We adapted a multi-layer thermal model called MultIHeaTS [4] to the case of Enceladus. We account for Solar flux and radiative flux equilibrium at surface and a constant temperature at the bottom. The subsurface of Enceladus is modeled as  bi-layer medium with an icy porous regolith overlying a denser water ice substrate. Main parameters of model are porosities of the top and bottom layers ϕ₁  and  ϕ₂ (primarily control effective thermal properties), thickness d of top layer and the ocean level i.e ice shell thickness, D at the SPT region. Based on plume deposition rate modeling [5] a value of up to 90% was assumed for ϕ₁. The thickness d is unknown, but [5] suggest it could be up to 700 meters and at least few decimeters based on [6]. We thus vary d from 1 m to 500 meters. Lastly, ice shell thickness, D is assumed to be in the range 2 to 5 km as the average ice shell thickness in the SPT region falls within this range [10]. At these depths, we assume the presence of an ocean, where the temperature corresponds to the melting point of water ice. Once thermal equilibrium is reached, the heat flux driven by temperature gradient is calculated providing the endogenic heat flux for the given subsurface properties.

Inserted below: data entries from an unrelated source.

Relaxed point defects in Cd3BeTe4 (P-43m)

Each is one defect in a periodic cell, named by the atoms that it adds and removes. Nearby atoms may have rearranged, and its site needn't be the most stable one. Unless it was free, the lattice is the bulk crystal's, which may come from another functional.

One Te vacancy (Be6Cd18Te23, charge +2), relaxed in r2SCAN+rVV10:
47
Lattice="-6.293 -6.293 6.293 -6.293 6.293 6.293 -6.293 0 -12.5861" pbc="T T T"
Te -7.738 1.384 -7.77
Cd -9.078 -2.792 -6.608
Be -12.58 0.003 -6.287
Be -6.242 0.067 -6.267
Cd -9.467 3.081 -6.291
Te -11.148 1.39 -4.858
Te -4.841 1.476 -4.855
Te -7.638 -1.35 -4.792
Cd -3.173 -0.027 -3.184
Cd -12.577 3.086 -3.181
Cd -9.419 0.053 -3.127
Cd -12.892 -2.787 -2.788
Te -11.209 4.858 -1.459
Te -4.843 -1.418 -1.42
Te -14.041 1.386 -1.439
Te -7.715 1.468 -1.432
Te -11.079 -1.345 -1.339
Be -6.306 -0.004 -0.012
Cd -9.448 3.15 -0.003
Cd -9.413 -3.136 0.059
Be -12.548 0.07 0.069
Te -14.049 -1.434 1.378
Te -4.89 1.426 1.422
Te -7.735 4.858 1.422
Te -7.711 -1.423 1.451
Te -11.12 1.459 1.477
Cd -6.293 -3.194 3.084
Cd -12.584 -3.13 3.138
Cd -3.229 -0.008 3.111
Cd -6.331 3.115 3.113
Cd -9.424 -0.02 3.164
Cd -12.515 3.16 3.162
Cd -15.388 -0.324 3.496
Te -7.748 -4.854 4.831
Te -4.844 4.819 4.833
Te -4.908 -1.489 4.856
Te -11.154 -1.433 4.851
Te -7.715 1.418 4.868
Te -13.948 1.505 4.925
Be -6.695 5.885 5.893
Cd -9.507 -3.191 6.274
Be -12.559 -0.013 6.316
Cd -9.458 3.111 6.26
Te -7.732 -1.489 7.673
Te -11.131 1.417 7.719
Te -7.756 4.827 7.751
Cd -9.453 -0.02 9.384

One Te vacancy (Be6Cd18Te23, charge -2), relaxed in r2SCAN+rVV10:
47
Lattice="-6.293 -6.293 6.293 -6.293 6.293 6.293 -6.293 0 -12.5861" pbc="T T T"
Cd -9.469 -0.094 -9.189
Te -7.597 1.584 -7.953
Te -11.044 -1.676 -7.428
Be -6.314 0.095 -6.463
Cd -9.339 3.158 -6.352
Be -12.558 -0.126 -6.17
Cd -9.484 -3.566 -5.556
Te -7.681 -1.356 -4.927
Te -11.097 1.463 -4.858
Te -4.911 1.527 -4.927
Te -13.82 -1.638 -4.665
Cd -12.341 -4.54 -4.539
Cd -3.271 0.026 -3.243
Cd -6.326 -3.073 -3.137
Cd -15.584 -0.097 -3.052
Cd -9.446 -0.066 -3.092
Cd -12.545 3.187 -3.117
Te -11.04 5.131 -1.696
Te -11.268 -1.503 -1.542
Te -4.855 -1.407 -1.383
Te -7.719 1.471 -1.411
Te -17.504 -1.31 -1.276
Te -14.022 1.534 -1.338
Cd -9.505 3.294 -0.152
Cd -9.459 -3.016 -0.069
Be -12.515 -0.001 -0.055
Be -0.323 0.036 0.062
Be -6.274 0.064 0.083
Te -11.12 1.534 1.405
Te -1.603 -1.522 1.485
Te -7.683 -1.428 1.501
Te -14.066 -1.303 1.457
Te -7.754 4.839 1.458
Te -4.813 1.443 1.572
Cd -15.815 0.723 2.699
Cd -12.64 -3.069 3.13
Cd -9.436 0.067 3.141
Cd -6.232 -3.14 3.26
Cd -6.268 3.201 3.26
Te -7.905 -4.839 4.795
Te -11.152 -1.394 4.884
Te -7.677 1.378 4.932
Te -14.006 1.472 4.902
Be -12.608 0.028 6.343
Cd -9.513 3.031 6.315
Cd -9.418 -3.051 6.404
Te -11.133 1.348 7.85

One Te vacancy (Be6Cd18Te23, charge -1, atomic moments summing to 0.5 μB), relaxed in r2SCAN+rVV10:
47
Lattice="-6.293 -6.293 6.293 -6.293 6.293 6.293 -6.293 0 -12.5861" pbc="T T T"
Cd -9.474 -0.061 -9.206
Te -7.561 1.564 -7.959
Te -11.057 -1.653 -7.474
Be -6.314 0.066 -6.436
Cd -9.329 3.142 -6.355
Be -12.553 -0.12 -6.176
Cd -9.548 -3.526 -5.683
Te -7.733 -1.395 -4.905
Te -11.088 1.454 -4.859
Te -4.918 1.516 -4.904
Te -13.806 -1.661 -4.68
Cd -12.235 -4.402 -4.407
Cd -3.255 0.041 -3.202
Cd -6.306 -3.076 -3.138
Cd -15.585 -0.1 -3.084
Cd -9.466 -0.067 -3.062
Cd -12.53 3.169 -3.111
Te -11.049 5.086 -1.648
Te -11.303 -1.513 -1.543
Te -4.853 -1.404 -1.38
Te -7.722 1.462 -1.406
Te -17.474 -1.329 -1.301
Te -14.049 1.522 -1.339
Cd -9.489 -3.013 -0.067
Be -12.529 0.002 -0.051
Cd -9.47 3.276 -0.107
Be -0.269 -0.016 0.002
Be -6.286 0.052 0.084
Te -11.124 1.526 1.406
Te -1.534 -1.465 1.502
Te -7.7 -1.437 1.495
Te -14.085 -1.293 1.453
Te -7.747 4.883 1.467
Te -4.827 1.445 1.565
Cd -15.874 0.601 2.746
Cd -12.655 -3.073 3.138
Cd -9.436 0.067 3.144
Cd -6.23 -3.146 3.219
Cd -6.295 3.197 3.244
Te -7.847 -4.817 4.851
Te -11.162 -1.393 4.873
Te -7.68 1.381 4.94
Te -14.052 1.489 4.858
Be -12.612 0.041 6.31
Cd -9.476 3.079 6.312
Cd -9.452 -3.042 6.408
Te -11.112 1.361 7.817

One Te vacancy (Be6Cd18Te23, charge -3, atomic moments summing to 0.5 μB), relaxed in r2SCAN+rVV10:
47
Lattice="-6.293 -6.293 6.293 -6.293 6.293 6.293 -6.293 0 -12.5861" pbc="T T T"
Cd -9.436 -0.026 -9.24
Te -7.541 1.593 -7.964
Te -11.047 -1.564 -7.515
Be -6.332 0.066 -6.431
Cd -9.299 3.131 -6.354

Fig. 1a displays simulated temperature profiles obtained for D = 2.0 km at the SPT for different values top layer thickness. Temperature profiles clearly show a discontinuity at transition from top to the bottom layer, top layer acting like an insulating layer (especially if very porous). Fig. 1b shows the endogenic heat flux for same porosities, top layer thickness, d = 10 meters and for different ocean levels.

 

 Radiative Transfer Model

We use  Snow Microwave Radiative Transfer model (SMRT), a multi-layer RT model initially designed for snow or sea-ice [8]. Permittivity of water ice is assumed constant with temperature [11], effective permittivity depends on its porosity and includes possible contaminants fraction, assumed as organic dust. The parameters of RT model are thus dust fraction and water ice grain radius size (r₁, r₂) in the top and bottom layers. It is consistent with the assumptions on ϕ₁, ϕ₂ and d considered in thermal model. We vary r from 100 microns to 1 mm [9]. We consider two types of surface- smooth where reflections and transmissions are specular in nature given by Fresnel coefficients and rough, gently undulating surface parameterized statistically by root mean squared slope (s), which applies geometrical optics solution with Kirchhoff’s approximation [12].

 

Results, conclusion and discussion

Figure 2 compares modeled radar backscatter and brightness temperatures for a bi-layer medium at one E16 swath location, using the thermal profile from our thermal model. Results shows a clear anti-correlation between σ⁰ and T_b. Smooth surface assumption fail to reproduce the observed high σ⁰, while a gently undulating rough surface of moderate RMS slope reproduces both high σ⁰ and T_b for a highly porous (more than 80%) layer of clean water ice having a thickness of around 50 meters and containing large ice grains (500–600 µm). This provides an insight to an outstanding puzzle, as no prior random scattering model could explain Enceladus’ extreme radar brightness. Rough surface causes diffuse reflection and transmission, consequently volume scattering from the diffused transmitted waves in the porous icy regolith favors the radar back-scatter. Surprisingly for these high σ⁰ cases, electrical skin depth is much shallower (around 3 m) than the expected for a homogeneous pure water ice substrate. Moreover, it is consistent with high similarity between the optical and SAR images of the SPT region observed during E16.

 

Figure 3 demonstrates that σ⁰ remains stable and as high as 2 across incidence angles (up to 50^◦) for highly porous medium, which may explain Enceladus’ high disk-integrated radar albedo [2]. Finally, from the best deduced parameters (ϕ₁, ϕ₂, d and D), thermal model constrains endogenic heat flux to 4–6 mW/m² (Figure 1b).